Bacon describes this mutual aid on the street: “A homeless woman sleeps on a bus bench while a homeless man watches over her. Before she went to sleep she got a bag of food and a blanket from Vinny Pannizzo, who cruises the streets of Oakland every night handing out bags he and his friends fill under the freeway.”
There are many examples of homeless people looking out for one other. “Adam is a homeless vet who sleeps next to railroad tracks and an irrigation canal near the Fresno airport,” Bacon says. “He sleeps in a tent and takes care of a dog whose owner was picked up for being homeless and thrown in jail.”
He also photographed Jeremy White, his partner Kelly and their dog who live under a bridge by an estuary at the edge of the bay. Jeremy repairs bicycles and stores them for other homeless people, a kind of sharing among homeless people that the general public never seems to see.
There are other moving photos of friendship and good times. Two homeless veterans hug each other on Main Street in Santa Barbara. Three young men sit under the trees and play guitar. Bacon writes, “Three Mexican farm workers share a small camp under the trees. They called it living ‘sin techo,’ or without a roof.”
Bacon photographed another young guitarist in a farmworker’s camp who is highly dedicated to his music, despite the hardships he faces. Bacon explains, “A young Mixtec migrant plays the guitar and sings in Mixteco, in a camp on a hillside outside Delmar. Because of his commitment to the music of his home town, this young man carried his guitar with him on the long journey from Oaxaca.”
A really sweet picture lets us see a loving relationship on the street. A homeless couple kiss tenderly in an image that expresses more than just a moment’s affection; it expresses the longtime commitment they made to each other.
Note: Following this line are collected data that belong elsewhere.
Simulation summary

gas-phase oxidative addition MoCp2 + SiH2Cl2 → MoH(SiHCl2)Cp2; transition-state theory with Eckart tunneling on PW6B95-D3(BJ)//ωB97X-D3(BJ) (remark: the same calculation in ωB97M-V missed its lab check on rates; needs a change of spin, so may be far slower; may be far slower at low pressure); common logarithm of the limiting high-pressure second-order rate constant in cm³/(molecule·s) at 100 °C via the triplet pathway: -14.9; common logarithm of the limiting high-pressure second-order rate constant in cm³/(molecule·s) at 200 °C via the triplet pathway: -14.9; common logarithm of the limiting high-pressure second-order rate constant in cm³/(molecule·s) at 300 °C via the triplet pathway: -14.9; common logarithm of the limiting high-pressure second-order rate constant in cm³/(molecule·s) at 400 °C via the triplet pathway: -14.9
amorphous oxide with a metal composition of In:Ga:Zn = 3:1:1, O atom (neighbours In at 2.14 Å (which has 6 O), In at 2.18 Å (5 O), In at 2.18 Å (6 O), In at 2.21 Å (5 O)), defect-free, melt-quenched sample 1, broadened by 1 eV, energy scale aligned to the experimental peak of ZnO; r2SCAN with a full core hole (remark: not checked against measurements; a learned potential made the glass); O K-edge XAS peak cross-section (1st of 3 peaks): 1.06 Mb; O K-edge XANES peak height (absolute cross section, 2nd of 3 peaks): 0.75 Mb; peak absorption cross section σ<sub>peak</sub> at the oxygen K edge (3rd peak out of 3): 0.37 Mb
Al substituting for Cu at the coincidence interface of Al-terminated θ-CuAl2(001) with Ti(0001), one antisite atom per 1.08 nm², matched at 3:15 surface cells, rotated by 15°, Ti strained by 0.1% and -3.6%; RPBE (remark: the same calculation in r2SCAN missed its lab check; an idealized interface, with no sites tried inside the Ti; the partner has distorted; the interface was relaxed in a higher electronic state; the conductor would break within itself first); change in work of separation per antisite atom from the Rice–Wang model, antisite on the CuAl<sub>2</sub> fracture surface, negative for embrittlement: 0.46 eV
the reaction IrH(PF3)4* → Ir(PF3)4* + H* on Al/Ir-terminated IrAl(110); harmonic transition-state theory on RPBE//rev-vdW-DF2 (remark: no saddle, as the path falls straight to the products; further bonds break past the saddle); base-10 logarithm of the per-site reverse rate constant in s⁻¹ at 300 °C and unit coverages: 7.8; log10 of the reactive uptake coefficient per gas-surface collision at T = 300 °C: -15.3
clean Ru(0001), reaction [C6H6N]* + Ru(PhEt)(Et-chd) → [C6H6N]Ru(PhEt)* + Et-chd (Ru(PhEt)(Et-chd) = (1-ethyl-1,4-cyclohexadiene)(ethylbenzene)ruthenium) at a full inhibitor layer of aniline (bound by aniline → C6H6N* + ½ H2; 1.9 per nm²), at a gas pressure of 10 Pa, in a 1.57 nm² simulation cell; transition-state theory on optB88-vdW//r2SCAN+rVV10 (remark: not checked against measurements; a spectator ligand has slipped on or left its metal; from a constrained structure, not a true saddle; the true top may be higher; with estimated vibrations); log10 of net reaction events per site per second at 150 °C, disregarding competing reactions: -3.4; log10 of net reaction events per site per second at 250 °C, disregarding competing reactions: -2.8; log10 of net reaction events per site per second at 350 °C, disregarding competing reactions: -2.4
MoCl<sub>5</sub> adsorbed at the bare (110) facet of NiAl, molecularly adsorbed at 1.08 per nm²; r2SCAN+rVV10; surface distortion energy: 0.39 eV; deformation energy of the adsorbate: 2.26 eV; interaction energy of the deformed adsorbate and surface: -6.30 eV; ΔE<sub>c</sub>,nl on adsorption (nonlocal dispersion term): -0.65 eV; zero-point vibrational energy difference upon adsorption: 0.01 eV; highest harmonic wavenumber of the adsorbate: 361 cm-1
amorphous oxide with a metal composition of In:Ga:Zn = 5:1:3, Zn atom (bonded to 4 O at 1.93 to 2.04 Å) (the higher in coupling of 2 such), quenched, defect-free, sample ID 3; LAK on r2SCAN geometries (remark: such values missed their lab check; a learned potential made the glass); C_Q(⁶⁷Zn): 20.7 MHz
transition state for the gas-phase addition reaction MoO<sub>2</sub>I<sub>2</sub> + SiH<sub>4</sub> → Mo(SiH<sub>3</sub>O)(OH)I<sub>2</sub>, along the singlet reaction coordinate; ωB97X-D3(BJ); modulus of the imaginary frequency ω‡: 1445 cm-1; Mo···Si separation in the additional bonding contact between the reactants: 3.33 angstrom; order of the additional molybdenum-silicon bond between the two reacting species from Mayer analysis: 0.27; Mo···H separation in the additional bonding contact between the reactants: 2.37 angstrom; order of the additional molybdenum-hydrogen bond between the two reacting species from Mayer analysis: 0.15; q<sub>Hirshfeld</sub> (first reactant fragment): -0.05 e
the aqueous cleavage of the Ge-H bond of GeH(SiH3)2-H (a cluster model of SiGe) by water, 3 further explicit waters, in pure water, direct path with no adduct; ωB97M-V/SMD//B3LYP-D4 (remark: this method missed its lab check; the change with temperature is unreliable; ωB97M-V's barriers for Ge and SiGe are far above those from measured etch rates); Gibbs free energy barrier at 80 °C (largest rise from the reactants or any preceding minimum): 197.5 kJ mol⁻¹; log10 k (Eyring, per bond, k in s⁻¹, 80 °C, pure water): -16.3; Gibbs free energy barrier at 160 °C (largest rise from the reactants or any preceding minimum): 211.2 kJ mol⁻¹; log10 k (Eyring, per bond, k in s⁻¹, 160 °C, pure water): -12.5
5-cation-layer free-standing R3 HfO<sub>2</sub>(111) slab, indexed to lattice parameters 5.1, 5.1 and 5.1 Å, each 44 Å² cell with 1 additional F⁻ on the positive surface and an equal number of F on O sites of the negative surface; r2SCAN+rVV10 (remark: not checked against measurements); ΔE<sub>bulk</sub> of the parent phase relative to the m-phase (P21/c): 189.1 meV per cation
zircon (ZrSiO<sub>4</sub>), Sc<sub>Zr</sub>; r2SCAN with HSE06 band edges + a polaron self-interaction correction (remark: a charge may not be stable; this method missed its lab check on levels); zero-phonon transition energy for electron capture by the q = 0 defect: 5.56 eV; reorganisation energy λ for electron capture by a centre of charge 0: 1.06 eV; average vibrational quantum for electron capture by a centre of charge 0: 76 meV; lower bound on the Huang–Rhys factor S for electron capture in charge state 0: 14.0; configuration-coordinate crossing-point barrier for electron capture by the 0 charge state: 4.76 eV; emission FWHM at 300 K for electron capture in charge state 0: 0.71 eV
amorphous SiO<sub>2</sub> surface with an OH density of 4.1 nm⁻², (cyclopentadienyl)tris(dimethylamido)hafnium adsorbed on a full inhibitor layer of acetic acid (bound by AcOH + OH* → C2H3O2* + H2O; 3.4 per nm²), less one molecule per cell,, simulation cell cross-section 1.45 nm²; transition-state theory on rev-vdW-DF2//r2SCAN+rVV10 (remark: not checked against measurements; one patch of a glass that a learned potential made; the slab has a lower form; with estimated vibrations); Arrhenius E<sub>des</sub> for intact molecular desorption at 250 °C: 0.68 eV; 150 °C rate constant for desorption as the intact molecule, as log10(k/s⁻¹): 11.0; 250 °C rate constant for desorption as the intact molecule, as log10(k/s⁻¹): 12.5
[r²SCAN] Ba3O9Pb2Te [#2]: occupation n_5p per Ba atom = 5.9, Ba 5p-band center vs. VBM (occupied states) = -11.70 eV, occupation n_6s per Pb atom = 1.4, Pb 6s-band center vs. VBM (occupied states) = -6.43 eV, occupation n_6p per Pb atom = 0.9, Pb 6p-band center vs. VBM (occupied states) = -4.22 eV
[r²SCAN] AlCuIrTa [#216]: atomisation energy per atom including spin-orbit effects = 5.90 eV atom⁻¹
[r2SCAN+rVV10] PuRb3S6Sc2 [#12]: electron density-of-states effective mass = 8.1 mₑ, effective density of states for electrons at T = 300 K = 5.8e+20 cm^-3, separation between the lowest conduction band and the next one of the same spin = 0.01 eV, spin splitting between the conduction band edges = 0.19 eV, mh = 43 mₑ, valence-band density-of-states effective mass = 13 mₑ
[r²SCAN] Ce2MgNi2 [#127]: electronic density of states at the Fermi level N(EF) = 1.28 per eV per atom
[r²SCAN] CeCuSi [#194]: electronic density of states at the Fermi level N(EF) = 0.60 per eV per atom
[r²SCAN] Hf3Ti [#25]: 400–700 nm absorption cross section per volume of a sphere in water in the small-particle limit = 12 μm²/μm³, 700–1350 nm absorption cross section per volume of a sphere in water in the small-particle limit = 4.1 μm²/μm³
[r²SCAN] Mg4PdAg5 [C2/m]: Pd 4d PDOS at EF (states/eV/Pd atom) = 0.15, Ag 4d PDOS at EF (states/eV/Ag atom) = 0.032
[r2SCAN+rVV10 shifted to the HSE06 gap] Ac2NdRb3S6 [#12]: refractive index n for 589 nm light polarised normal to (001) = 2.10, RI at 589 nm (along b) = 2.22, n (E ∥ a, λ = 589 nm) = 2.22
[r²SCAN] FeSb2Y [#129]: yttrium electric field gradient (Vzz) = -0.63 ×10²¹ V/m², asymmetry parameter of the electric field gradient at Y = 0.00
[r²SCAN] Ba3Ga2Si3 [Cmcm]: average atomic basin volume of barium from Bader analysis = 29.3 Å^3, average atomic basin volume of gallium from Bader analysis = 21.1 Å^3, average atomic basin volume of silicon from Bader analysis = 30.5 Å^3
[r2SCAN+rVV10] Li2SnSe3·7H2O [P-1]: shortest O–H distance = 0.97 Å, shortest Li–O distance = 1.89 Å, shortest H–Se distance = 2.29 Å, shortest Sn–Se distance = 2.47 Å
[r²SCAN] AsIrNa [#129]: intensity reflection coefficient at 450 nm = 39 %, intensity reflection coefficient at 550 nm = 35 %, intensity reflection coefficient at 633 nm = 32 %, intensity reflection coefficient at 650 nm = 30 %
[HSE] Te2V [#12]: theoretical VBM–CBM gap = 0.00 eV
[r²SCAN] BiNbTi2 [#123]: plasma energy = 3.87 eV, square root of the mean-square Fermi velocity = 3.83 ×10⁵ m/s, resistivity–mean free path product (ρλ) = 13.7 ×10⁻¹⁶ Ω m², smallest principal plasma frequency = 3.44 eV, largest principal plasma frequency = 4.60 eV, best-axis ρλ = 9.75 ×10⁻¹⁶ Ω m²
[r2SCAN+rVV10] AgIn2SbTe2 [#119]: mean atoms-in-molecules (AIM) charge on Ag = 0.13 e, mean atoms-in-molecules (AIM) charge on In = 0.69 e, mean atoms-in-molecules (AIM) charge on Sb = -0.51 e, mean atoms-in-molecules (AIM) charge on Te = -0.50 e
[r2SCAN+rVV10] BaCd2Sb2 [#164]: formation energy = -0.68 eV atom⁻¹
[r²SCAN] Fe4RuTa [#216]: distance between nearest iron atoms = 2.40 Å, shortest Fe–Ru distance = 2.81 Å, shortest Ta–Fe distance = 2.82 Å
[r2SCAN+U+rVV10] Ba2Cl8CsV [#10]: electron effective mass m* = 7.70 mₑ
[r2SCAN+U] V(SO4)F [P-1]: hole effective mass at 9° from [1−11] = 2.2 mₑ, hole effective mass at 31° from [110] = 3.1 mₑ, hole effective mass at 11° from [1−1−1] = 10 mₑ
[r2SCAN+rVV10] Cl2S2Zr [#12]: magnitude of the Cl quadrupole coupling constant = 14.1 MHz, Cl NQR frequency ν_NQR (highest line) = 8.09 MHz
[r²SCAN] La4RuPd [C2/c]: electronic density of states at the Fermi level N(EF) = 1.07 per eV per atom
[r2SCAN+rVV10] AsBr3Ca3 [#221]: electron effective mass m* = 0.50 mₑ
[r²SCAN] Ge2Ru3Sc3Si [#189] (remark: metallic, and in good metals electrons carry most of the heat): electronic part of the thermal conductivity at 300 K derived from the electrical resistivity via the W–F law = 8.8 W m⁻¹ K⁻¹, ratio of bulk to shear moduli (K/G) = 1.63, compressional wave velocity = 6.41 km s⁻¹, transverse acoustic velocity = 3.72 km s⁻¹, average acoustic velocity = 4.13 km s⁻¹, Debye temperature θD = 490 K, minimum lattice thermal conductivity = 1.2 W m⁻¹ K⁻¹
[HSE] C2H9N9O [#2]: theoretical minimum direct energy gap = 5.59 eV, theoretical band gap in the presence of spin-orbit coupling = 5.55 eV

“Marcus Lego and Heather Sheppard live in a van parked in a city lot in Santa Barbara. They say they made a commitment long ago to take care of each other regardless of where they have to live.”
Deportees take over hotel
Not long ago, some people had a brilliant idea about how to help each other survive. Hotel Migrante is an old abandoned hotel near the border in Mexicali. Bacon explains that people who had nowhere to live after their deportation from the United States, took the building over and they “now give other deportees a place to sleep and food before they go home or try to cross the border again.”
“The work of cooking, washing dishes and cleaning the hotel is shared by all the people who live in it,” Bacon writes.
This kind of mutual assistance was seen during the Dust Bowl when refugees helped one another. It occurred during the Depression when people joined together to defend families from being evicted.
David Bacon’s exhibit shows that the spirit of solidarity is alive and well today in Oakland when people protest the eviction of families, and at the Hotel Migrante near the border when people help those made homeless by deportation.
“On The Streets: Under the Trees” will run until the end of July at the Asian Resource Gallery in Oakland.